This chapter describes the basic structure of the templates used in Pease Plate.

Code and Content

This is plain content.
This is plain content again.
${-- And this is a comment. --}

${if: value > 42}
This is plain content that is only shown if the value is greater than 42.
This is shown otherwise.

${while: iterator.hasNext}
This content is shown while there are more values available like ${}.

${with-each: $value in values}
This content is written once for each ${$value} in the list of values.
This content is written if the list of values is null or empty.

Templates in Pease Plate are just normal text files. There is only one notation that seperates content from code: ${...}.

Anything that's within the curled braces is code, anything what's outside, is content. The example on the right should be self-explaining.

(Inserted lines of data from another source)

ML-r2SCAN predicts that Nb2O13Pb4Zr2 in P1, no. 1 has an average electron effective mass of 0.91 m_0.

Properties predicted by machine learning.

Within ML-HSE06, orthorhombic SrHF3 in Cmce is found to have a predicted Eg of 9.62 eV.

amorphous Au81Si9Zr7Ta3 oxide was studied in ML-r2SCAN+rVV10 (remark: a learned potential made the glass), where its ΔEf equals -1.21 eV per atom.

triclinic Ga3C in P-1 was studied in ML-r2SCAN, where its enthalpy of formation equals 0.01 eV per atom.

orthorhombic Cl3P2F4 in C222 was studied in ML-r2SCANh, where its predicted Eg equals 4.30 eV.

1. interface of Al0.375In0.625P with Al0.5625Ga0.4375As0.1875P0.8125, coherently strained to (001)-oriented GaAs: ML-HSE06 with spin–orbit coupling (remark: this method failed a lab check) VBM of the first layer relative to the second layer -0.1 eV
2. Al0.4375Ga0.5625As/In0.4375Al0.5625As0.25P0.75 on Al0.4375Ga0.5625P(001): ML-HSE06 with spin–orbit coupling (remark: this method failed a lab check) VBM of the first layer relative to the second layer 0.4 eV
3. interface of Ge0.40625Si0.59375 with Ga0.875In0.125As, coherently strained to (001)-oriented Si0.75Ge0.25: ML-HSE06 with spin–orbit coupling (remark: this method failed a lab check) VBM of the first layer relative to the second layer -0.1 eV
4. interface of GaAs with Al0.5625Ga0.4375As, coherently strained to (001)-oriented InP: ML-HSE06 with spin–orbit coupling (remark: this method failed a lab check) VBM of the first layer relative to the second layer 0.3 eV
5. interface of Mg0.9375Hg0.0625S with GaP0.6875As0.3125, coherently strained to (110)-oriented GaAs: ML-HSE06 with spin–orbit coupling (remark: this method failed a lab check) VBM of the first layer relative to the second layer -2.1 eV
6. interface of InP0.625As0.375 with AlSb, coherently strained to (001)-oriented Al0.0625Ga0.9375Sb: ML-HSE06 with spin–orbit coupling (remark: this method failed a lab check) VBM of the first layer relative to the second layer -0.3 eV
7. interface of Al0.4375In0.5625As with In0.5625Al0.4375As0.75Sb0.25, coherently strained to (001)-oriented GaAs: ML-HSE06 with spin–orbit coupling (remark: this method failed a lab check) VBM of the first layer relative to the second layer -0.4 eV
8. interface of Ga0.625In0.375As with In0.3125Al0.1875Ga0.5As, coherently strained to (110)-oriented GaAs: ML-HSE06 with spin–orbit coupling (remark: this method failed a lab check) VBM of the first layer relative to the second layer 0.1 eV
9. interface of Ga0.125Al0.875Sb with GaSb, coherently strained to (110)-oriented InP: ML-HSE06 with spin–orbit coupling (remark: this method failed a lab check) VBM of the first layer relative to the second layer -0.4 eV
10. interface of Cd0.9375Zn0.0625Te with Al0.1875In0.8125As, coherently strained to (001)-oriented In0.375Ga0.625Sb: ML-HSE06 with spin–orbit coupling (remark: this method failed a lab check) VBM of the first layer relative to the second layer -0.1 eV
11. interface of Cd0.375Mg0.625Se0.0625Te0.9375 with CdTe, coherently strained to (001)-oriented CdTe: ML-HSE06 with spin–orbit coupling (remark: this method failed a lab check) VBM of the first layer relative to the second layer -0.4 eV
12. interface of Ga0.125Al0.875As with ZnSe0.625S0.375, coherently strained to (110)-oriented Ge: ML-HSE06 with spin–orbit coupling (remark: this method failed a lab check) VBM of the first layer relative to the second layer 0.7 eV
13. interface of In0.0625Al0.25Ga0.6875N with Ga0.75Al0.25N, coherently strained to (10−10)-oriented GaN: ML-HSE06 with spin–orbit coupling (remark: this method failed a lab check) VBM of the first layer relative to the second layer 0.0 eV
14. interface of In0.375Ga0.625P0.5Sb0.5 with In0.25Ga0.75As0.4375Sb0.5625, coherently strained to (001)-oriented InP: ML-HSE06 with spin–orbit coupling (remark: this method failed a lab check) VBM of the first layer relative to the second layer -0.2 eV
15. interface of In0.125Al0.875As0.25Sb0.75 with Zn0.1875Cd0.8125Se0.9375Te0.0625, coherently strained to (001)-oriented GaSb: ML-HSE06 with spin–orbit coupling (remark: this method failed a lab check) VBM of the first layer relative to the second layer 0.9 eV
16. Al/Hg0.3125Zn0.6875S0.375Se0.625 on Si0.25Ge0.75(001): ML-HSE06 with spin–orbit coupling (remark: this method failed a lab check) VBM of the first layer relative to the second layer 0.3 eV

The code blocks usually have two parts: the designator, left of the semicolon, and the expression, right of the semicolon. If there is no semicolon in the block, this is either an empty designator like ${end} or ${else}, or an expression with the default ${print: ...} designator left away.


The expression is usually some Java-like reference to the data object that you provide with the render method. The expression language offers a lot of features for the special needs of template rendering.

For example, the expression language helps you with handling null values so that you almost never have to check for null. It automatically converts datatypes for you, and it provides a transformer mechanism, that helps you formatting and transforming values.

Check out the Expression Language chapter for a detailed description of all the features of the expression language.

Sometimes it depends on the designator how the expression is parsed. While most of the designators interpret the expression as Java-like code, some designators like ${message: ...} and ${include: ...} interpret the expression their own form. Take a look at the reference. Each designator contains a description of how its expression part is parsed.


The designator is a keyword that tells the parser how to interpret the expression on its right side and what to do with the result.

There are designators to create output, like ${print: ...} and ${message: ...}, others to control the program flow, like ${if: ...}, ${else}, ${while: ...} and ${with-each: ...}. You can create macros and call them with the ${macro: ...} and ${call: ...} designators, include other templates with ${include: ...} and you can even create your own designators.

You can find a list of all designators in the Reference chapter. For a description of how to create own designators, follow the guide in the Creating Custom Designators chapter.